1. Open market operation:
It is the buying and selling of bonds and securities in the open market, so due to open market operation money Supply is controlled by the state bank.
2. Bank Interest rate:
It is the rate at which control bank provide loan to the commercial banks. Thus by raising or lowering their rate money supply is controlled by the central bank of a country.
3. Credit rationing:
The control bank in order to control money supply provides credit for specific or selected purposes.
4. Bank reserve ratio:
All the commercial banks are legally bound to keep a portion of their deposit in cash form with the control bank, is called bank reserve ratio, by raising or lowering the ratio a central bank can controlled the supply of money.
5. Moral influence:
The control bank issue statistical review and information, in order and to provide a particular guide line to the commercial banks.

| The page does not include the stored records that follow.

Ca7Tl3N2 (Cmmm): theory against experiment

Volume: calculated: DFT-r2SCAN 24.49 Å³/atom; DFT-PBE 25.08 Å³/atom | expt.: 24.67 Å³/atom (diffraction)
α-ZnCl2: calculated and measured properties

### Density
| source | value | notes |
|---|---|---|
| lab | 2.91 g/cm³ | α |
| lab | 2.93 g/cm³ | α |
| lab | 3 g/cm³ | α, calculated from lattice parameters |
| HSE06+D3 | 3.12 g/cm³ | calculated |
| PBE+D3(BJ) | 3.08 g/cm³ | calculated |
| DFT-PBE | 2.633 g/cm³ | calculated |
| DFT-r2SCAN | 2.92 g/cm³ | calculated |
| DFT-HSE06 | 2.61 g/cm³ | calculated |
| DFT-PBEsol | 2.909 g/cm³ | calculated |
| r2SCAN+D4 | 3.06 g/cm³ | calculated |
| r2SCAN+rVV10 | 3.14 g/cm³ | calculated |
| rev-vdW-DF2 | 3.07 g/cm³ | calculated |

### Formation energy
| source | value | notes |
|---|---|---|
| lab | -415.3 kJ/mol, or -1.435 eV/atom | formation enthalpy, α, 298 K |
| r2SCAN+rVV10 | -1.421 eV/atom | calculated |
| DFT-PBEsol | -1.167 eV/atom | calculated |
| DFT-HSE06 | -1.32 eV/atom | calculated |
| HSE06+D3 | -1.35 eV/atom | calculated |
| PET-OMat-S (machine-learned potential) | -1.341 eV/atom | calculated |
| DFT-r2SCAN | -1.382 eV/atom | calculated |
| rev-vdW-DF2 | -1.28 eV/atom | calculated |
| r2SCAN+D4 | -1.416 eV/atom | calculated |

### Lattice constant c
| source | value | notes |
|---|---|---|
| lab | 10.33 Å | α |
| DFT-PBEsol | 10.01 Å | calculated |
| PBE+D3(BJ) | 10.34 Å | calculated |
| DFT-r2SCAN | 10.23 Å | calculated |
| DFT-PBE | 10.07 Å | calculated |

### Lattice constant a
| source | value | notes |
|---|---|---|
| lab | 5.398 Å | powder, X-ray diffraction |
| lab | 5.4 Å | X-ray diffraction |
| DFT-PBEsol | 5.485 Å | calculated |
| PBE+D3(BJ) | 5.33 Å | calculated |
| DFT-r2SCAN | 5.445 Å | calculated |
| DFT-PBE | 5.768 Å | calculated |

Objective of Monetary Policy:
The following objective of monetary policy are as under:
- To bring stability in the general price level.
- To control the supply of money / credit money in the country.

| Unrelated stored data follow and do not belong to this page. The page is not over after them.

Er5Ni3Al3Ge4 (Pmmn): calculated and measured properties

### Volume
| source | value | notes |
|---|---|---|
| r2SCAN | 17.95 Å³/atom | calculated |
| lab | 18.06 Å³/atom | 295 K, diffraction |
spinel Co2TiO4 (Fd-3m): calculated and measured properties

### Lattice constant a
| source | value | notes |
|---|---|---|
| DFT-PBEsol | 8.307 Å | calculated |
| measured | 8.445 Å | spinel |
| measured | 8.44 Å | H1_1 (spinel type), diffraction |
| measured | 8.42 Å | spinel |
| measured | 8.446 Å | spinel |

### Transverse speed of sound
| source | value | notes |
|---|---|---|
| DFT-PBEsol | 3.134 km/s | calculated |
| PET-OMat-S (machine-learned potential) | 3.433 km/s | calculated |
| measured | 3.56 km/s | spinel, polycrystal |

### Density
| source | value | notes |
|---|---|---|
| DFT-PBEsol | 5.324 g/cm³ | calculated |
| DFT-HSE06 | 5.1 g/cm³ | calculated |
| r2SCAN+rVV10 | 5.18 g/cm³ | calculated |
| r2SCAN+U | 5.06 g/cm³ | calculated |
| DFT-r2SCAN | 5.14 g/cm³ | calculated |
| r2SCAN+U+rVV10 | 5.1 g/cm³ | calculated |
| measured | 5.1 g/cm³ | - |
| measured | 5.07 g/cm³ | spinel, X-ray density |
| measured | 5.12 g/cm³ | spinel, X-ray density |

### Formation energy
| source | value | notes |
|---|---|---|
| r2SCAN+U | -2.128 eV/atom | calculated |
| r2SCAN+rVV10 | -2.085 eV/atom | calculated |
| DFT-r2SCAN | -2.059 eV/atom | calculated |
| r2SCAN+U+rVV10 | -2.114 eV/atom | calculated |
| DFT-PBEsol | -1.728 eV/atom | calculated |
| DFT-HSE06 | -2.227 eV/atom | calculated |
| measured | -1447 kJ/mol, or -2.1428 eV/atom | formation enthalpy, 298 K |

### Longitudinal speed of sound
| source | value | notes |
|---|---|---|
| PET-OMat-S (machine-learned potential) | 6.964 km/s | calculated |
| DFT-PBEsol | 7.126 km/s | calculated |
| measured | 6.97 km/s | spinel, polycrystal |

- To promote employment opportunities in the country.
- To control inflationary or deflationary situation in the country.
Fiscal Policy:
Fiscal policy is prepared by the federal government, to analyze and shaping the revenue and expenses of government.
Definition Fiscal Policy:
Fiscal policy is mainly concerned with the process of shaping government taxation and government spending so as to achieve certain objectives.
Tools of Fiscal Policy:
The following tools of fiscal policy as under
1. Taxation:
It is the one of the main source of revenue for the government. There are different kinds of tax as under
a. Direct tax:
It is directly paid by the tax payer like income tax.
b. Indirect tax:
It is not directly paid by the tax payer like general sale tax (GST).
2. Expenditure:
Government incurred a number of expenditure such as expenditure on keeping general administration, defenses, development expenditure etc.
Objective of Fiscal Policy:
Following are the main objective of fiscal policy.
- To increase employment opportunities.
- To remove regional disparity.
- To eliminate or reduce the gap between rich and poor.
- To promote employment opportunities.
- To increase investment.
- To remove regional disparity.
- To accelerate economic growth.
- To promote social welfare.
- To make possible maximum
Exploitation the available resource by increasing expenditure in the less development areas.